An area where ships were built, where aircraft flew in and flew out and where manufacturing held sway is now a place for more idyllic pursuits.
Eight years after the Shanghai World Expo drew millions of visitors to the city, a show there on a much smaller scale but that lacks none of the dazzle is drawing art aficionados from far and wide.
The West Bund area, which is home to some of the city's most famous art establishments such as the Yuz Museum and the Long Museum, is now a thriving art community that hosts about a dozen exhibitions at any time.
The area, about 10 kilometers south of downtown Shanghai, on the western bank of the Huangpu River, across from where the 2010 World Expo was held, covers 9.4 square kilometers. It used to be an industrial zone that included shipyards, factories and a hangar. After the expo, district authorities decided to develop the western bund region into an arts and cultural center.
"I have seen the area really grow," says Grace Zhang, deputy director of Yuz Museum. "When we opened in 2014 it was just us and the Long Museum."
The area received a fillip in 2015 when the Pulitzer Prize-winning photographer Liu Heung Shing opened the Shanghai Center of Photography there. In 2015, too, the ShanghART Gallery, a leading light in the city's contemporary art scene, and MadeIn Company, headed by the contemporary artist Xu Zhen, set up shop in the West Bund, and other galleries and studios have followed suit.
One of the events that best highlights the area's artistic nature is the West Bund Art and Design fair that has taken place every first week of November since 2014. This year the fair will take place from Nov 8 to 11.
Last year 70 galleries, studios and institutions from 17 countries took part. During the event, artworks and installations were exhibited beyond the confines of the museums and in public spaces all over the West Bund area. A new talent section to the fair was introduced last year, featuring emerging artists through a series of solo exhibitions or group shows.

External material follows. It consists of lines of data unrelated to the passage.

     -2.50690      0.00000     -8.90406        -0.000000     -0.000000     -0.013530
     -7.52069      0.00000     -2.86288        -0.000000     -0.000000      0.013530
 -----------------------------------------------------------------------------------
    total drift:                               -0.000000     -0.000000      0.000000
```

Its bands cross the Fermi level, so it has no gap.

Step 3:

```
the start, in the cell that it came from
   1 F= -.47816284E+03 E0= -.47816181E+03  d E =-.206631E-02  mag=    17.0657
point 1
DAV:  43    -0.477588619769E+03   -0.50695E-06   -0.11257E-06  7544   0.910E-03
   1 F= -.47758862E+03 E0= -.47758737E+03  d E =-.249878E-02  mag=    17.1052
  in kB     -66.49445     2.16652     1.00824     0.00000     0.00000    -0.00000
  largest force 232.2 meV/Å
point 2
DAV:  27    -0.477658256125E+03   -0.85100E-06   -0.81003E-06 10128   0.175E-02
   1 F= -.47765826E+03 E0= -.47765695E+03  d E =-.261922E-02  mag=    17.1261
  in kB     -75.55867    -5.74740    -3.17531     0.00000     0.00000    -0.00000
  largest force 236.4 meV/Å
point 3
DAV:  28    -0.477653326520E+03   -0.61231E-06   -0.11012E-06  7168   0.116E-02
   1 F= -.47765333E+03 E0= -.47765217E+03  d E =-.231222E-02  mag=    17.1097
  in kB     -70.31351    -4.68548    -1.19920     0.00000     0.00000     0.00000
  largest force 174.3 meV/Å
point 4
DAV:  25    -0.477675096669E+03   -0.25867E-06   -0.33254E-06  8760   0.135E-02
   1 F= -.47767510E+03 E0= -.47767377E+03  d E =-.264569E-02  mag=    17.1321
  in kB     -73.81049    -4.24986    -4.75053     0.00000     0.00000     0.00000
  largest force 23.8 meV/Å
point 5
DAV:  25    -0.477675502693E+03   -0.58667E-06   -0.96593E-07  6888   0.135E-02
   1 F= -.47767550E+03 E0= -.47767427E+03  d E =-.246154E-02  mag=    17.1112
  in kB     -65.78615     3.94259     4.09455     0.00000     0.00000     0.00000
  largest force 19.3 meV/Å
point 6
DAV:  17    -0.477675704714E+03   -0.37843E-06   -0.30353E-06  8176   0.245E-02
   1 F= -.47767570E+03 E0= -.47767444E+03  d E =-.251951E-02  mag=    17.1199
  in kB     -73.21126    -4.11903    -4.17025     0.00000     0.00000     0.00000
  largest force 9.7 meV/Å
point 7
DAV:  12    -0.477675832348E+03    0.12307E-06   -0.81916E-06  7744   0.178E-02
   1 F= -.47767583E+03 E0= -.47767461E+03  d E =-.245343E-02  mag=    17.1134
  in kB     -73.36799    -4.68085    -4.58962     0.00000     0.00000     0.00000
  largest force 25.6 meV/Å
point 8
DAV:  12    -0.477675698044E+03   -0.61573E-06   -0.56818E-06  7312   0.123E-02
   1 F= -.47767570E+03 E0= -.47767446E+03  d E =-.248572E-02  mag=    17.1169
  in kB     -73.24378    -4.28542    -4.30621     0.00000     0.00000     0.00000
  largest force 25.4 meV/Å
point 9
DAV:  11    -0.477675779431E+03   -0.95941E-06   -0.98370E-06  9568   0.173E-02
   1 F= -.47767578E+03 E0= -.47767455E+03  d E =-.245418E-02  mag=    17.1139
  in kB     -72.61492    -3.46976    -3.55427     0.00000     0.00000     0.00000
  largest force 33.8 meV/Å
point 10
DAV:  10    -0.477675755000E+03   -0.47730E-06   -0.49242E-06  8264   0.138E-02
   1 F= -.47767576E+03 E0= -.47767453E+03  d E =-.244095E-02  mag=    17.1148
  in kB     -73.19127    -4.30395    -4.04236     0.00000     0.00000    -0.00000
  largest force 20.1 meV/Å
point 11
DAV:   9    -0.477675790570E+03   -0.29414E-06   -0.41752E-06  9824   0.187E-02
   1 F= -.47767579E+03 E0= -.47767456E+03  d E =-.246163E-02  mag=    17.1165
  in kB     -72.96409    -3.83717    -3.67921     0.00000     0.00000    -0.00000
  largest force 6.7 meV/Å
```

The last point's cell, positions and forces are:

```
  volume of cell :      460.32
      direct lattice vectors                 reciprocal lattice vectors
     0.000000000 -3.847199923  0.000000000    -0.000000000 -0.259929304 -0.000000000
   -10.328421100  0.000000000  0.000000000    -0.096820220 -0.000000000 -0.000000000
     0.000000000  0.000000000-11.584569770    -0.000000000 -0.000000000 -0.086321721

 POSITION                                       TOTAL-FORCE (eV/Angst)
 -----------------------------------------------------------------------------------
     -5.16421      0.00000      0.00000        -0.000000     -0.000000     -0.000000
      0.00000     -1.92360     -5.79228         0.000000     -0.000000      0.000000
     -5.16421     -1.92360     -5.79228        -0.000000      0.000000      0.000000
      0.00000      0.00000      0.00000         0.000000      0.000000     -0.000000
     -7.74632      0.00000    -10.86538        -0.000000      0.000000      0.000119
     -2.58211      0.00000     -0.71919         0.000000      0.000000     -0.000119
     -0.46035     -1.92360     -9.94021        -0.000716      0.000000     -0.001289
     -9.89579      0.00000     -7.42652         0.001627     -0.000000     -0.000577
     -4.73158      0.00000     -4.15805         0.001627     -0.000000      0.000577
     -5.62456     -1.92360     -1.64436        -0.000716     -0.000000      0.001289
     -7.74632     -1.92360     -5.06498        -0.000000     -0.000000     -0.000432
     -2.58211     -1.92360     -6.51959        -0.000000     -0.000000      0.000432
     -0.43263      0.00000     -4.15805        -0.001627      0.000000      0.000577
     -9.86807     -1.92360     -1.64436         0.000716      0.000000      0.001289
     -4.70386     -1.92360     -9.94021         0.000716      0.000000     -0.001289
     -5.59684      0.00000     -7.42652        -0.001627      0.000000     -0.000577
     -2.58211     -1.92360     -3.01864         0.000000      0.000000      0.004051
     -7.74632     -1.92360     -8.56593        -0.000000     -0.000000     -0.004051
     -2.58211      0.00000     -8.79307        -0.000000     -0.000000     -0.006660
     -7.74632      0.00000     -2.79150        -0.000000      0.000000      0.006660
 -----------------------------------------------------------------------------------
    total drift:                               -0.000000     -0.000000     -0.000000
```

Its bands cross the Fermi level, so it has no gap.

Step 4:

```
the start, in the cell that it came from
   1 F= -.47767575E+03 E0= -.47767452E+03  d E =-.246029E-02  mag=    17.1162
point 1
DAV:  45    -0.476803000130E+03   -0.46011E-06   -0.25758E-06  8648   0.125E-02
   1 F= -.47680300E+03 E0= -.47680146E+03  d E =-.307414E-02  mag=    16.9562
  in kB     -79.21712     3.95285    -0.38550     0.00000     0.00000     0.00000
  largest force 375.3 meV/Å
point 2
DAV:  43    -0.476802998990E+03   -0.88091E-06   -0.43934E-06  9136   0.137E-02
   1 F= -.47680300E+03 E0= -.47680146E+03  d E =-.307699E-02  mag=    16.9563
  in kB     -79.22406     3.94986    -0.38994     0.00000     0.00000     0.00000
  largest force 375.4 meV/Å
point 3
DAV:  36    -0.476802998445E+03   -0.82400E-06   -0.57398E-06  8000   0.142E-02
   1 F= -.47680300E+03 E0= -.47680146E+03  d E =-.307589E-02  mag=    16.9563
  in kB     -79.32729     3.86156    -0.48167     0.00000     0.00000     0.00000
  largest force 375.4 meV/Å
point 4
DAV:  28    -0.476974759974E+03   -0.63972E-06   -0.42479E-06 10090   0.166E-02
   1 F= -.47697476E+03 E0= -.47697352E+03  d E =-.247223E-02  mag=    17.2425
  in kB     -91.79978    -6.26695    -5.04467     0.00000     0.00000     0.00000
  largest force 192.3 meV/Å
point 5
DAV:  44    -0.476977601136E+03   -0.54869E-06   -0.26347E-06  8580   0.116E-02
   1 F= -.47697760E+03 E0= -.47697572E+03  d E =-.376086E-02  mag=    17.3530
  in kB     -86.31172    -4.18365     1.39694     0.00000     0.00000     0.00000
  largest force 192.3 meV/Å
point 6
DAV:  28    -0.477005418668E+03   -0.76886E-06   -0.90647E-06 12510   0.237E-02
   1 F= -.47700542E+03 E0= -.47700373E+03  d E =-.337601E-02  mag=    17.3794
  in kB     -91.07968    -3.32602    -5.03869     0.00000     0.00000    -0.00000
  largest force 34.3 meV/Å
point 7
DAV:  20    -0.477005675445E+03   -0.40643E-07   -0.19842E-06  8410   0.135E-02
   1 F= -.47700568E+03 E0= -.47700393E+03  d E =-.348176E-02  mag=    17.3758
  in kB     -89.30121    -2.14575    -1.98485     0.00000     0.00000     0.00000
  largest force 10.9 meV/Å
point 8
DAV:  14    -0.477006057976E+03    0.67675E-06   -0.63584E-06  9740   0.206E-02
   1 F= -.47700606E+03 E0= -.47700430E+03  d E =-.351368E-02  mag=    17.3756
  in kB     -91.81157    -5.85209    -5.23335     0.00000     0.00000     0.00000
  largest force 11.8 meV/Å
point 9
DAV:  10    -0.477005736810E+03    0.41792E-06   -0.48352E-06  9330   0.194E-02
   1 F= -.47700574E+03 E0= -.47700399E+03  d E =-.349707E-02  mag=    17.3824
  in kB     -89.41737    -2.83768    -2.51365     0.00000     0.00000     0.00000
  largest force 36.4 meV/Å
point 10
DAV:  11    -0.477006101801E+03   -0.39574E-06   -0.91568E-06  9620   0.168E-02
   1 F= -.47700610E+03 E0= -.47700436E+03  d E =-.347775E-02  mag=    17.3909
  in kB     -90.19457    -3.65668    -3.46053     0.00000     0.00000     0.00000
  largest force 19.5 meV/Å
point 11
DAV:  11    -0.477006049290E+03   -0.74659E-06   -0.57635E-06  9430   0.160E-02
   1 F= -.47700605E+03 E0= -.47700434E+03  d E =-.342270E-02  mag=    17.3700
  in kB     -90.61450    -4.55628    -4.32157     0.00000     0.00000     0.00000
  largest force 17.9 meV/Å
point 12
DAV:  10    -0.477006072981E+03   -0.81135E-06   -0.28669E-06  9120   0.155E-02
   1 F= -.47700607E+03 E0= -.47700432E+03  d E =-.350651E-02  mag=    17.3744
  in kB     -89.61039    -3.20012    -2.98707     0.00000     0.00000     0.00000
  largest force 5.6 meV/Å
```

The last point's cell, positions and forces are:

```
  volume of cell :      466.86
      direct lattice vectors                 reciprocal lattice vectors
     0.000000000 -3.843755059  0.000000000    -0.000000000 -0.260162259 -0.000000000
   -10.638273700  0.000000000  0.000000000    -0.094000214 -0.000000000 -0.000000000
     0.000000000  0.000000000-11.417312116    -0.000000000 -0.000000000 -0.087586289

 POSITION                                       TOTAL-FORCE (eV/Angst)
 -----------------------------------------------------------------------------------
     -5.31914      0.00000      0.00000         0.000000      0.000000      0.000000
      0.00000     -1.92188     -5.70866         0.000000      0.000000     -0.000000
     -5.31914     -1.92188     -5.70866         0.000000     -0.000000     -0.000000
      0.00000      0.00000      0.00000         0.000000      0.000000      0.000000
     -7.97871      0.00000    -10.69820         0.000000      0.000000      0.002179
     -2.65957      0.00000     -0.71911         0.000000      0.000000     -0.002179
     -0.50015     -1.92188     -9.79171        -0.001837      0.000000     -0.000491
    -10.20613      0.00000     -7.32885        -0.001597      0.000000     -0.001873
     -4.88699      0.00000     -4.08846        -0.001597      0.000000      0.001873
     -5.81929     -1.92188     -1.62560        -0.001837      0.000000      0.000491
     -7.97871     -1.92188     -5.00950         0.000000      0.000000     -0.002940
     -2.65957     -1.92188     -6.40782         0.000000      0.000000      0.002940
     -0.43215      0.00000     -4.08846         0.001597     -0.000000      0.001873
    -10.13812     -1.92188     -1.62560         0.001837      0.000000      0.000491
     -4.81898     -1.92188     -9.79171         0.001837      0.000000     -0.000491
     -5.75128      0.00000     -7.32885         0.001597      0.000000     -0.001873
     -2.65957     -1.92188     -3.02773         0.000000     -0.000000      0.001288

The West Bund has been an important catalyst in the growth of Shanghai's art market, Zhang says. One reason is the strong government support in the form of financial subsidies for major exhibitions and events as well as policies that nurture and promote the arts.

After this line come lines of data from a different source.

          (     -99.7651    264.6036      0.7494 ) (     -92.8612    264.3339      0.7510 )
   11     1     -44.2880      6.5222    -93.5837         -37.3269      6.5222    -93.8385
          2      57.0256   -139.0158     73.9624          57.0256   -132.1581     73.9624
          3    -149.2985    106.6629    -16.6256        -149.4621    106.6629     -9.7328
          (     -66.6431    334.8462      0.0181 ) (     -59.7392    335.1726      0.0188 )
   12     1     -44.2880     -6.5222    -93.5837         -37.3269     -6.5222    -93.8385
          2     -57.0256   -139.0158    -73.9624         -57.0256   -132.1581    -73.9624
          3    -149.2985   -106.6629    -16.6256        -149.4621   -106.6629     -9.7328
          (     -66.6431    334.8462      0.0181 ) (     -59.7392    335.1726      0.0188 )
   13     1    -108.0981     15.2618    -71.1421        -101.1371     15.2618    -71.3968
          2     -49.7322   -125.9402    -28.4866         -49.7322   -119.0824    -28.4866
          3       7.0824     47.5361   -102.1671           6.9188     47.5361    -95.2742
          (    -112.0685     74.2145      0.6431 ) (    -105.1646     74.5444      0.6435 )
   14     1    -108.0981    -15.2618    -71.1421        -101.1371    -15.2618    -71.3968
          2      49.7322   -125.9402     28.4866          49.7322   -119.0824     28.4866
          3       7.0824    -47.5361   -102.1671           6.9188    -47.5361    -95.2742
          (    -112.0685     74.2145      0.6431 ) (    -105.1646     74.5444      0.6435 )
   15     1     343.5679    -13.0148    -56.5926         350.5290    -13.0148    -56.8474
          2     -17.8772    326.1052    -71.9694         -17.8772    332.9630    -71.9694
          3     -95.5118    -32.6848    456.2463         -95.6754    -32.6848    463.1391
          (     375.3065    229.6889      0.3572 ) (     382.2104    229.9514      0.3572 )
   16     1     343.5679     13.0148    -56.5926         350.5290     13.0148    -56.8474
          2      17.8772    326.1052     71.9694          17.8772    332.9630     71.9694
          3     -95.5118     32.6848    456.2463         -95.6754     32.6848    463.1391
          (     375.3065    229.6889      0.3572 ) (     382.2104    229.9514      0.3572 )
   17     1     343.5679    -13.0148    -56.5926         350.5290    -13.0148    -56.8474
          2     -17.8772    326.1052    -71.9694         -17.8772    332.9630    -71.9694
          3     -95.5118    -32.6848    456.2463         -95.6754    -32.6848    463.1391
          (     375.3065    229.6889      0.3572 ) (     382.2104    229.9514      0.3572 )
   18     1     343.5679     13.0148    -56.5926         350.5290     13.0148    -56.8474
          2      17.8772    326.1052     71.9694          17.8772    332.9630     71.9694
          3     -95.5118     32.6848    456.2463         -95.6754     32.6848    463.1391
          (     375.3065    229.6889      0.3572 ) (     382.2104    229.9514      0.3572 )
```

The susceptibility's mean is -87.3. For a cell of 247.2 Å³ that is -0.586×10⁻⁶ by volume, so the sample's own field adds −(8π/3) × (-0.586) = 4.91 ppm. Atom 1's tensor without that term has the diagonal -115.32, -68.56, -150.23, whose mean is -111.37. With the term, and averaged over like atoms, O1 has -106.46 ppm. Like atoms differ by at most 0.00 ppm before they are averaged.

| Site | σ₁₁ | σ₂₂ | σ₃₃ | Isotropic |
| --- | --- | --- | --- | --- |
| O1 | -175.2 | -145.1 | 0.9 | -106.5 |
| O2 | -228.1 | -63.7 | 106.7 | -61.7 |
| O3 | -194.2 | -160.9 | 70.5 | -94.9 |
| Ti1 | -136.3 | -123.1 | -62.1 | -107.2 |
| Se1 | 279.1 | 352.9 | 508.7 | 380.2 |

The coarser mesh makes the crystal repeat after at least 23.6 Å, with 60 k-points. On it r²SCAN-L's least direct gap is 2.84 eV. VASP's susceptibility, in 10⁻⁶ cm³ per mole of cells, and its tensors, in ppm, are:

```
Approximate magnetic susceptibility, vGv (10^-6 cm^3/mole)
     1        -93.741538          0.000000         -0.266523
     2          0.000000        -93.849308          0.000000
     3         -0.382560          0.000000        -91.798816

CSA tensor (J. Mason, Solid State Nucl. Magn. Reson. 2, 285 (1993))
  for chemical shielding  (including the isotropic core contribution)
  BDIR labels direction of applied magnetic field (i.e. B0)
  For BDIR==1, B0 along x-axis, etc.
  Induced field listed along cartesian directions for each BDIR
 ------------------------------------------------------------------------------------------
                 EXCLUDING G=0 CONTRIBUTION              INCLUDING G=0 CONTRIBUTION
 ------------------------------------------------------------------------------------------
  ion  BDIR            X           Y           Z                X           Y           Z
          (   iso_shield        span        skew ) (   iso_shield        span        skew )
 ------------------------------------------------------------------------------------------
    1     1    -115.3784    -41.9759     46.8760        -108.1607    -41.9759     46.6472
          2     -68.3271    -68.6072    -85.1672         -68.3271    -61.4499    -85.1672
          3      10.7679    -30.1819   -150.1921          10.6269    -30.1819   -142.9786
          (    -111.3926    176.0519      0.6603 ) (    -104.1964    175.9570      0.6593 )
    2     1    -115.3784     41.9759     46.8760        -108.1607     41.9759     46.6472
          2      68.3271    -68.6072     85.1672          68.3271    -61.4499     85.1672
          3      10.7679     30.1819   -150.1921          10.6269     30.1819   -142.9786
          (    -111.3926    176.0519      0.6603 ) (    -104.1964    175.9570      0.6593 )
    3     1    -115.3784    -41.9759     46.8760        -108.1607    -41.9759     46.6472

Culture is one of the four areas, with services, manufacturing and shopping, that the city will promote to make it more competitive and influential, a government paper issued in April said.
More impetus was needed for the city's cultural growth, the Shanghai Party Secretary, Li Qiang, said, and by attracting prestigious artists and industry leaders, the city could show off its cultural credentials.

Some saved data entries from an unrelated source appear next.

# Simulated properties of Na3Hg2HN6O19, polymorph F1 (part 1 of 3)

The nominal charges in Na3Hg2HN6O19 are Na +1, Hg +2, H +1, N +5 and O -2. A structure search gave the polymorphs and their orderings their names. “The learned potential” is the interatomic potential of that search. PET-MAD and PET-OMat are open learned potentials, and are named wherever they're used. Our DFT code, like VASP, is a plane-wave DFT code. These logs supplement a report on the compound, whose other calculations supply the inputs that aren't derived here.

F1-1, one ordering of polymorph F1, as relaxed in r²SCAN+rVV10 with no U, in fractional coordinates:
P21; a 7.922, b 8.053, c 11.723, α 90.0, β 91.4, γ 90.0
Na 2a 0.704 0.946 0.151
Na 2a 0.425 0.147 0.409
Na 2a 0.641 0.928 0.850
Hg 2a 0.031 0.749 0.393
Hg 2a 0.167 0.008 0.827
H 2a 0.996 0.275 0.831
N 2a 0.395 0.127 0.026
N 2a 0.111 0.340 0.366
N 2a 0.413 0.980 0.627
N 2a 0.650 0.283 0.745
N 2a 0.146 0.718 0.981
N 2a 0.797 0.085 0.398
O 2a 0.583 0.500 0.035
O 2a 0.159 0.741 0.873
O 2a 0.278 0.644 0.271
O 2a 0.834 0.074 0.984
O 2a 0.947 0.050 0.379
O 2a 0.502 0.431 0.454
O 2a 0.534 0.290 0.814
O 2a 0.239 0.680 0.519
O 2a 0.182 0.304 0.277
O 2a 0.273 0.223 0.003
O 2a 0.022 0.926 0.634
O 2a 0.406 0.890 0.717
O 2a 0.337 0.115 0.623
O 2a 0.828 0.790 0.540
O 2a 0.493 0.158 0.107
O 2a 0.114 0.837 0.044
O 2a 0.679 0.032 0.338
O 2a 0.702 0.408 0.693
O 2a 0.088 0.249 0.779
Na has 7 or 9 O at 2.30–2.80 Å; Hg has 4 or 5 O at 2.12–2.59 Å (uncounted ones from 2.60); H has 1 O at 0.98 Å; N has 3 O at 1.23–1.29 Å.
By those neighbours, the Na polyhedra share corners and edges with one another and form sheets; the Hg polyhedra share corners with one another and form isolated groups; no two H share an anion; no two N share an anion. All the bonds between cations and anions together form a three-dimensional network.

The West Bund area is likely to grow in stature, and Zhang said more new office buildings, cultural and creative industry centers and commercial facilities will sprout up soon. One of the most notable developments will be the franchise gallery of the Pompidou Centre in Paris.
The new museum, designed by the British architect David Chipperfield, is now being built. The Pompidou Centre says it has signed a renewable five-year deal with the State-owned West Bund Group to stage exhibitions in the new museum from next year.